By: Gigaom
Opera founder sells shares, potentially clearing way for acquisition
Last time someone was rumored to be interested in buying Opera, the Norwegian browser-maker's founder voiced his displeasure. But now he's reduced his holding and could no longer block a sale.

It’s been almost nine months since rumors were flying around about a certain social network seeking to buy Opera, the Norwegian browser company. We still don’t know how much truth there was in that supposed scenario, but we do know that Jon von Tetzchner, Opera’s founder, was not keen on the idea as he favored more long-term development instead.

A rare opportunity to show this old picture of Jon von Tetzchner, scanned from Opera promotional material circa 2008

A rare opportunity to show this old picture of Jon von Tetzchner, scanned from Opera promotional material circa 2008

Even if Facebook did want to purchase Opera, von Tetzchner could have blocked the sale. He was by that point no longer the CEO, or for that matter even involved in the day-to-day business, but he did have just over 10 percent of its shares.
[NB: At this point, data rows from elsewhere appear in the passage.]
Simulation summary

[B2GP-PLYP-D3(BJ)//ωB97X-D3(BJ)] CrF⁺ formation from gas-phase CrOF (e⁻ + CrOF → CrF⁺ + O + 2e⁻) (remark: not checked against measurements; spin-contaminated): minimum energy thermochemically required for the reaction at 0 K = 12.78 eV
[r2SCAN molecular dynamics] initially bare TiN(100), then modified (N replaced by O: 8.4 per nm²), recoil ejection of Ti from the surface, kick along the outward normal to the Ti atom, which has 2 Ti-N and 3 Ti-O bonds to the surface and lies 0.36 Å below the highest atom, 0.71 nm² cell at 0 K, one trajectory after a recoil of 6.922 eV: height of the Ti atom above its initial position at 111.95 fs = 3.51 Å, height of the Ti atom above its initial position at 142.83 fs = 4.02 Å
[B3LYP-D4/C-PCM with no outer waters] aqueous-phase [Bi(C₆H₅N₃)(OH)(H₂O)₆]2+, distorted dodecahedral, singlet, ligand bound by 1 ring N, protonated at ring N; ligand, in any protonation state: benzotriazole: O–H bond length for the most positively charged H = 0.972 Å, zero-point vibrational energy = 696.6 kJ/mol, bismuth coordination number (CN) = 8
[r2SCAN+rVV10] Y₂O₃(111) (bixbyite, Ia-3, fluorinated surface, 3.1 F/nm²), reaction Y* + 3 F* + Hhfac(g) → Y vacancy + YF2(hfac)(g) + HF(g) at a top Y atom (originally bonded to 3 O and 3 F), 1.94 nm² surface cell (remark: this method missed its lab check on which materials etch): net reaction energy per atom removed = 7.93 eV
[RPBE//rev-vdW-DF2] surface reaction AlCl(ads) → Al(ads) + Cl(ads) on Ru(0001) (remark: this method puts whole depositions too far uphill): Δ_rE for separately adsorbed species = 0.59 eV
[HSE06-D3//r2SCAN+rVV10] acetylacetone (enol) adsorbed on fluorinated rutile TiO2(110), with 5.2 terminal F and 5.2 bridging F per nm², coverage 0.87 per nm², intact (remark: not checked against measurements; the program warned about an electronic state; the gap nearly closes, so it's sensitive to the cell and method; depends on the slab's thickness; the surface is metastable, as it has a lower form): adsorption energy, defined as E(adsorbate/surface) − E(surface) − E(free adsorbate) = -0.58 eV
[ωB97M-V//ωB97X-D3(BJ)] gas-phase dissociative ionization e⁻ + Al(Me-amd) → Al + Me-amd⁺ (rearranged) + 2 e⁻, Me-amd: N,N'-dimethylacetamidinato (remark: not checked against measurements): minimum energy thermochemically required for the reaction at 0 K = 12.59 eV
[DD-RSH-CAM] periclase (MgO), Ar interstitial (Arᵢ) (remark: the carriers may be the host's own; a lower state may be missing; a charge may not be stable; the host's gap may be too wide; the guest may have taken a host atom's site; this method missed its lab check): (3+/2+) CTL above the VBM = 1.10 eV, (3+/2+) CTL below the CBM = 7.43 eV
[LAK + Landauer transport] Cu in fcc Al (at the Σ7 (321)[1̄11] STGB), substituted for Al, areal solute concentration 0.84 atoms/nm² (remark: the same calculation in r2SCAN missed its lab check on pure metals' clean boundaries; may not be converged): segregation-induced change in GB specific resistance = 0.009 fΩ m², AR = 0.398 fΩ m², electron reflection coefficient R (mean) = 35.3 %, specific Landauer conductance (per unit area) = 0.8867 ×10¹⁵ S/m²
[r2SCAN+rVV10] short-circuited SrIrO₃/BaTiO₃/SrIrO₃ (001) capacitor with a tetragonal P4mm film and SrO-terminated electrodes, 17 cation planes thick, ending in TiO2, cubic perovskite SrIrO3 strained to fit the film, abrupt single-domain model, planes counted from the interface that the polarization points away from (remark: not checked against measurements): out-of-plane polar displacement of cations relative to anions in cation layer 13 = 0.10 Å, out-of-plane polar displacement of cations relative to anions in cation layer 14 = 0.08 Å, out-of-plane polar displacement of cations relative to anions in cation layer 15 = 0.10 Å, out-of-plane polar displacement of cations relative to anions in cation layer 16 = 0.09 Å, out-of-plane polar displacement of cations relative to anions in cation layer 17 = 0.08 Å
[vdW-DF2] MeSO3H adsorbed on bare RuO2(110), coverage 0.85 per nm², reacted: split into CH3SO3 (on Ru) and H (on O), 1 O-H bond opened: shortest bond length between an H atom of the adsorbate and an O atom of the surface = 0.98 Å
[PBE0-D3(BJ)//ωB97X-D3(BJ)] gaseous C5F10O, name: perfluoro(3-methyl-2-butanone) (remark: not checked against measurements): vertical electron affinity = 0.90 eV, vertical photodetachment energy of the anion = 2.46 eV
[r2SCAN+rVV10] ZrO₂ in the tetragonal P42/nmc structure with Bi replacing 12.5% of the cations, charge-balanced by vacancies on 3.12% of the O sites, relaxed lattice parameters and positions (zero stress), one Zr₂₈Bi₄O₆₂ SQS, no configurational averaging: volume per cation = 34.49 Å3
[ωB97M-V/SMD//B3LYP-D4 with 12 explicit outer waters plus a DLPNO-CCSD(T) correction found without them] reaction [Ti(OH)₃(H₂O)₃]⁺(aq) ⇌ [Ti(OH)₄(H₂O)₂](aq) + H⁺(aq) (remark: the same calculation in ωB97M-V/SMD missed its lab check; the method's mean absolute error on like measurements is 1.9 log units): acid ionization constant (pK_a) at 25 °C = 8.8
[r2SCAN on r2SCAN+rVV10 geometries] clean Cu(111), surface Cu atom (bonded to 9 Cu, and to C of the adsorbate; level with the adsorbate-free surface's top heavy atom) beside intact adsorbed HCHO, areal coverage of 1.14 per square nanometer: ground-state Bader charge of Cu = 0.08 e, Bader charge on Cu in the core-hole state, including the charge of the hole = 0.54 e
[r2SCAN + Landauer transport] the fcc Cu(111) / fluorite AuAl2(110) junction, listed from the bottom up, matched at 14:3 surface cells, strained by up to 1.5%, each crystal's close-packed rows turned from the last one's by 4° (remark: this method missed its lab check on sharp joins of pure metals; an idealized interface): AR = 0.659 fΩ m², electron reflection coefficient R (mean), bottom Cu side incidence = 50.5 %, mean R for electrons entering the interface from the upper AuAl₂ = 22.3 %, specific Landauer conductance (per unit area) = 0.5532 ×10¹⁵ S/m²
[r2SCAN+rVV10] clean Mo(110), reaction [C4H9S]* + AlEt3 → Et* + [C4H9S]AlEt2 (AlEt3 = triethylaluminium) at a full inhibitor layer of butanethiol (bound by BuSH → C4H9S* + ½ H2; 5.9 per nm²), less one molecule per cell,, 1.54 nm² supercell (remark: not checked against measurements; the separated products may be too high): ΔE_r for non-interacting reactants going to non-interacting products = 1.35 eV
[PBE0-D3(BJ)/SMD//B3LYP-D4] aqueous cleavage of the Sb-O bond of Sb(OH)2-OSb(OH)2 (a cluster model of the native oxide of a III-V compound of Sb) by HF2⁻, 3 additional explicit water molecules, 1 M etchant, associative mechanism (remark: this method missed its lab check): largest free energy barrier at 25 °C measured from the reactants or any preceding minimum = 28.8 kJ/mol, per-bond log10 TST rate (rate in s⁻¹) for 1 M etchant at T = 25 °C = 7.8
[r2SCAN+rVV10//PBE0-D3(BJ)] the gas-phase reaction Al(N(CH3)2)2Br → Al(N(CH3)2)Br + N(CH3)2 (remark: not checked against measurements): molar reaction enthalpy at 298 K = 345.7 kJ/mol
[optB88-vdW//r2SCAN+rVV10] bare W(110), bis(cyclopentadienyl)dihydridomolybdenum adsorbed on a full inhibitor layer of acetylacetone (enol) (bound by Hacac → C5H7O2* + ½ H2; 2.7 per nm²), less one molecule per cell,, 1.48 nm² cell (remark: not checked against measurements): adsorption energy of the intact molecule, negative when bound = -1.89 eV
[DFT-PBEsol] Al₃Sc [Pm3̄m], Ta dopant on an Al site (TaAl) (remark: not checked against measurements): ΔE_f relative to the most stable Ta site (Al-rich limit set by E_f = 0 for a native defect) = 2.65 eV, ΔE_f relative to the most stable Ta site (Sc-rich limit set by E_f = 0 for a native defect) = 0.00 eV, ΔE_f relative to the most stable Ta site (midpoint chemical potentials) = 0.96 eV
[r2SCAN + T-matrix and Boltzmann transport] ZnInGaO₄ [R3m], W dopant on an In site (WIn), orientationally averaged, ordered configuration, 1×10²⁰ cm⁻³ defects in the +3 charge state, without scattering by free carriers (remark: this method missed its lab check on dopants that give free carriers; the defect's scattering is probably a little low; the change in the bonds probably reaches beyond the atoms calculated; the real, disordered material conducts heat much less well; probably a little high, from the phonon mesh): lattice thermal conductivity reduction at 300 K = 34 %, excess thermal resistivity at 300 K = 21 m K/kW
[ωB97M-V/SMD//B3LYP-D4] the aqueous cleavage of the Si-Si bond of SiH2(OH)-Si(SiH3)3 (a cluster model of silicon) by OH⁻, 3 further explicit waters, etchant at 1 mol/L, associative path (remark: this method missed its lab check; in ωB97M-V/SMD it lies below a neighboring minimum, so is no barrier from that side): Gibbs energy change from the separated reactants to transition state 2 (Si–Si bond scission) at 25 °C = -4.2 kJ/mol
[RPBE//rev-vdW-DF2] the reaction CH3NC* → CH3N* + C* on Al-terminated RuAl(100) (remark: not checked against measurements): Δ_rE for separately adsorbed species = 0.46 eV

No longer. As reported by the Norwegian press on Tuesday, von Tetzchner has recently been reducing his stake in the company he founded, and now has only 5.18 percent of the shares. A spokesman for Opera confirmed this to me this afternoon.

This means that, if a buyer were to come along now, Opera could theoretically sell out. Obviously the spokesman wouldn’t comment on any speculation there.

Why would someone buy Opera? Well, the company may never have gotten past the low single digits in desktop browser market share, but it continues to do very well in the mobile space. This is largely because Opera offers big savings on data costs — its browsers can use server-side compression, so that the user uses fewer bits as they surf the web.

And with the big growth in mobile now happening in emerging markets, particularly those in Africa and south-east Asia, this stuff counts. People there want to upgrade from featurephones to smartphones, but data is still frequently expensive relative to earnings.

It would be somewhat premature to theorize who might want to pick Opera up at this point, but I’d be very surprised if no-one was interested.